Rural China, where the preference for male progeny was particularly strong and where two children were still allegedly allowed, became the focus of the government’s efforts, with women forced to produce proof they were menstruating and buildings emblazoned with slogans such as “have fewer children, have better children.”
The government sought to eradicate the selective abortion of female children, but with abortions legal and readily available, those operating illegal sonograms enjoyed a thriving business.
This was the biggest factor in China’s skewed sex ratio, with millions of boys born for every 100 girls, raising the possibility of social instability among China’s army of bachelors. Friday’s report put the gender imbalance at 104.34 men for every 100 women, although independent groups believe the imbalance is significantly higher.
Even more troubling to the government was the drastic decline in the birth rate, with China’s total population falling for the first time in decades in 2023, and China narrowly overtaking India as the world’s most populous nation in the same year. The rapid aging of the population, the reduction of the labor force, the lack of consumer markets and migration abroad are putting the system under serious pressure.
While spending on the military and flashy infrastructure projects continues to rise, China’s already weak social security system is faltering, with increasing numbers of Chinese refusing to pay into an underfunded pension system.

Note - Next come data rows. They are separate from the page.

Output of a DFT surrogate for known or invented materials (not calculations).

With ML-r²SCAN, we obtain for Y₃ThPa₃Ge₂Si₁₁ in Pm, No. 6 an ε″ (interband, 5 eV) of 10.8.
Calculations on Th6AsAg in Pm-3 with ML-r²SCAN yield an ε″ (interband, 5 eV) of 6.23.
With ML-r²SCAN, we obtain for Co2Ni3In in R3m an ε″ (interband, 5 eV) of 6.50.
With ML-r²SCAN, we obtain for Y₃Cu₄Si₂ in C2/m, No. 12 an ε″ (interband, 5 eV) of 8.44.
With ML-r²SCAN, we obtain for Mg2AlPd8 in C2/m an ε″ (interband, 5 eV) of 5.09.
With ML-r²SCAN, we obtain for ScAsAl in Cmm2 an ε″ (interband, 5 eV) of 10.9.
Calculations on TiZn3 in Pm-3m with ML-r²SCAN yield an ε″ (interband, 5 eV) of 12.7.
Calculations on Hf₂CuIn in P4mm, No. 99 with ML-r²SCAN yield an ε″ (interband, 5 eV) of 10.0.
Calculations on YbAgSi in P6̄2m, No. 189 with ML-r²SCAN yield an ε″ (interband, 5 eV) of 7.18.
With ML-r²SCAN, we obtain for Y₃Zr₆GaCuRh in P1̄, No. 2 an ε″ (interband, 5 eV) of 7.56.
With ML-r²SCAN, we obtain for Ti₂VGa₅B₂ in P4/mbm, No. 127 an ε″ (interband, 5 eV) of 14.5.
With ML-r²SCAN, we obtain for TiNbCSb in P-6m2 an ε″ (interband, 5 eV) of 12.5.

* monoclinic VMn5Si2 (space group C2, #5): ML-r2SCAN meta-GGA rigidity modulus 90 GPa
* cubic CaGdCo4 (space group F-43m, #216): ML-r2SCAN meta-GGA rigidity modulus 24.0 GPa
* tetragonal Pd6AgAs (space group P4/mmm, #123): ML-r2SCAN meta-GGA rigidity modulus 34.2 GPa
* rhombohedral Cu6Ge (space group R-3, #148): ML-r2SCAN meta-GGA rigidity modulus 47.9 GPa
* cubic MgMoGe6 (space group Fm-3m, #225): ML-r2SCAN meta-GGA rigidity modulus 35.8 GPa
* monoclinic KMgZrF7 (space group P2_1/c, #14): ML-r2SCAN meta-GGA rigidity modulus 26.6 GPa
* triclinic Ce4B3N4 (space group P-1, #2): ML-r2SCAN meta-GGA rigidity modulus 75 GPa
* triclinic CuSiO (space group P1, #1): ML-r2SCAN meta-GGA rigidity modulus 35.3 GPa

crystal & symmetry & method & resistivity ρ at 300 K [μΩ·cm] \\
\hline
cubic LuNi$_2$ intermetallic & #227 & ML-DFT-r2SCAN & 19.9 \\
YRu2P2 & I4/mmm & ML-DFT-r2SCAN & 22.3 \\
cubic Ti$_7$AlN$_8$ (titanium aluminum nitride) & #225 & ML-DFT-r2SCAN & 27.1 \\
monoclinic Sc$_2$OsSn intermetallic & #11 & ML-PBEsol with spin–orbit coupling & 66 \\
compound & theory & remark & result \\
\hline
TiAl(101) on ZnGa2O4(001) (spinel structure) & ML-r2SCAN+rVV10 with HSE06 band edges & - & n-type Schottky barrier 0.27 eV \\
film of orthorhombic Co₂Si(001) on tetragonal NbP(001), fit 3 & ML-r2SCAN+rVV10 & this method failed a lab check & W_sep 4.52 J/m² \\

Estimates, from a fitted model

Columns: ML-estimated highest phonon frequency [THz]; ML-estimated incompressibility [GPa]; ML-estimated Debye temperature [kelvins]; ML-estimated volume per atom [Å³]
IrFeCa$_2$O$_6$, 20 170 452 11.4
Rb$_2$O$_{1.96}$S$_{0.04}$, 25 28 177 22
B$_{0.66}$C$_{0.34}$N$_{0.67}$, 39 350 1658 6.4
In$_2$Y, 5.5 63 230 25
PtCsC$_2$, 63 39 182 26
Rb$_2$Te$_{0.9}$Sn$_{0.1}$Cl$_6$, 9.1 15 158 30
Sb$_{0.5}$P$_{0.5}$F$_5$, 31 11 209 14.8
InLiRb$_2$Cl$_6$, 9.6 22 208 26
SnBa$_2$, 3.4 22 144 44
BaNiP, 10 73 267 22
Nd2AlGa7P10, 13 80 383 21
CoMnY$_2$S$_6$, 11 68 315 19.4
SbBr3Cl8 (space group P-1), 13 8 126 31
Sm$_4$Ga$_3$FeO$_{12}$, 21 190 479 11.6
FeCl$_3$O$_9$, 35 23 266 14.6
La$_2$O$_2$Bi$_2$, 12 63 200 25
Co$_{0.97}$Ni$_{0.03}$S$_{1.33}$, 12 110 437 14.9
SrS$_3$Ru, 11 80 294 19.5
Sr1.75Ca0.25NiWO6, 26 150 429 12.2
Te$_{0.27}$S$_{0.73}$, 12 14 175 26
MgH$_2$SeO$_5$, 78 48 440 10.6
MnLi$_2$SO$_5$ (space group C2/c), 38 61 463 11.1
CuBa$_2$Si$_3$, 12 54 310 26
Zr0.9Sc0.1O1.9524, 22 180 571 11.5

Already, more than one fifth of the population is 60 or older, and the official figure is 310.3 million or 22% of the total population. By 2035, that number is predicted to exceed 30%, sparking debate over changes to the official retirement age, which is one of the lowest in the world. With fewer students, some empty schools and kindergartens are meanwhile being converted into care facilities for the elderly.
Such developments lend some credence to the aphorism that China, now the world’s second largest economy but facing major obstacles, will “get old before it gets rich.”
State incentives including cash payments for having up to three children and financial assistance for housing costs had only temporary effects.
Meanwhile, China continued its transition to an urban society, with 10 million more people moving to cities with an urbanization rate of 67%, up nearly a percentage point from the previous year.